Joe Grimm teaches journalism at Michigan State University and was an editor a Detroit Free Press editor for 25 years. His books include "Coney Detroit" and "The Faygo Book," a Michigan Notable Books selection. His classes have published 25 books available on Amazon, most in a series of 100-question cultural competence guides. He’s an adviser for the Great Lakes Books Series at Wayne State University Press and has taught classes in book publishing at Birmingham's Community House.
Aquilino Gonell is a former DC Capitol Police Sergeant who defended Democracy on January 6, 2021, the subject of his bestselling debut book AMERICAN SHIELD: The Immigrant Sergeant Who Defended Democracy. He left the Dominican Republic as a child, moved to NY, joined the US Army to pay for college, served overseas honorably and had a decorated career as a Staff Sergeant. He was awarded the Presidential Citizenship Medal, the Congressional Gold Medal, and the Carnegie Immigrant Award. He’s been featured in The New York Times, Washington Post, NPR, CBS Mornings, NBC News, Fox-TV, MSNBC, Rolling Stone, Telemundo and Univision.
Susan Shapiro grew up in West Bloomfield Michigan. After graduating U of M, she moved to New York where she's an award-winning writing professor who freelances for the NY Times, Washington Post, WSJ, LA Times, NY Magazine, Oprah, Wired & New Yorker online. She's the bestselling author of memoirs her family hates like Five Men Who Broke My Heart and The Forgiveness Tour coauthor of the book American Shield. She uses her writing/publishing guides The Book Bible and Byline Bible to teach her popular "instant gratification takes too long" courses at NYU and in private classes & seminars online. Follow her on Instagram at @Profsue123.

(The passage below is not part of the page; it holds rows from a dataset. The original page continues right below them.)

Simulation summary

Ca2Ti2As2OCl2 (#139)
functional: MS-B86bl
calculated band gap: 0.0 eV

Mg4ZnSSe4 (#1)
functional: HSE06 hybrid DFT
calculated band gap: 3.5 eV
Computed values

DFT-r2SCAN predicts that Zr₁₀Bi₇ (P3̄1m) has an average Bader volume per Zr atom of 18.4 Å^3 and an average Bader volume per Bi atom of 31.5 Å^3. DFT-r2SCAN predicts that Y₂AuN (Cmcm) (remark: metallic, and in good metals electrons carry most of the heat) has a B/G ratio of 2.67, a P-wave velocity VP of 4.43 km/s, a transverse sound velocity of 2.21 km/s, an average sound velocity of 2.48 km/s, a Debye temperature (ΘD) of 277 K and a lower limit of lattice thermal conductivity of 0.69 W/(m K).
Computed values

compound & space group & functional & remark & lowest optical phonon at the zone centre (negative if imaginary) [cm⁻¹] \\
\hline
Ir1 Sb2 Zr6 & #189 & MACE-MPA-0 (machine-learned potential) & - & 71.94 \\
Ca2Zr3O8 & C2/m & rigid-ion Morse (force field) & - & 137.1 \\
F2 I2 Rb2 Sr1 & #139 & PBEsol+D3 & - & 38.38 \\
F6 Fe1 Ga1 In1 & #5 & HISS & - & 28.95 \\
Ce3ZnN & P4/mmm & SevenNet-0 (machine-learned potential) & doubtful: it relaxed to a cell whose proportions differ from the given one's by over 8% & 74.87 \\
Cl3 F3 Si1 Sn1 & #12 & SevenNet-l3i5+D3(BJ) (machine-learned potential) & - & -28.68 \\
HfAg3 & P4/nmm & PET-MAD-S 1.6 (machine-learned potential) & - & 44.60 \\
ordered Sn$_{0.5}$Ge$_{0.5}$P & #122 & SevenNet-l3i5 (machine-learned potential) & doubtful: it relaxed to a cell whose proportions differ from the given one's by over 8% & -28.80 \\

{"compound": "bare Mo(110)", "system": "bis(ethylbenzene)molybdenum adsorbed on a full inhibitor layer of (dimethylamino)trimethylsilane (bound by SiMe3(NMe2) → SiC5H14N* + ½ H2; 2.0 per nm²), less one molecule per cell,, 1.54 nm² cell", "method": "r2SCAN+rVV10", "shortest distance from the molecule's C to the surface's Mo [Å]": 2.20, "shortest distance from the molecule's Mo to the surface's Mo [Å]": 2.55, "height of the precursor's Mo above the undisturbed layer's top heavy atom [Å]": -2.7, "net Bader charge of the adsorbed molecule [e]": -1.22}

Computed values

At the PBEsol level, LiGaSeS [#24] shows a hole effective mass (harmonic mean over directions) of 0.513 m₀, a shear modulus (VRH average) of 19.53 GPa, an aggregate Young's modulus Y (VRH) of 50.80 GPa, a highest Γ-point phonon frequency of the simulation cell of 371.9 cm^-1, a ΔE_mix vs. I-42d LiGaS2 and I-42d LiGaSe2 of 3.858 meV atom⁻¹ and a ν_H of 0.300.
At the AM05+SOC level, FrScTe2 [#194] shows a hole effective mass (harmonic mean over directions) of 0.291 m₀.
At the r²SCAN level, Sr2MgBi2 [#36] shows a hole effective mass (harmonic mean over directions) of 0.221 m₀.
At the r²SCAN level, GaAl4As2N3 [C2] shows a hole effective mass (harmonic mean over directions) of 1.201 m₀.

Christina Wyman is a USA Today bestselling writer and teacher living in Michigan. Her middle grade debut Jawbreaker, a Publishers Weekly Best Book, follows a seventh-grader with a craniofacial anomaly that’s caught the attention of school bullies—including her own sister. Her sophomore novel, Slouch, is about a tall girl navigating friends, family, self-esteem, and boundaries. She grew up in a tiny apartment with her family in Brooklyn, New York, where she dreamed of becoming a writer. She’d written for New York Magazine, The Washington Post, Elle, Ms. Magazine and The Independent.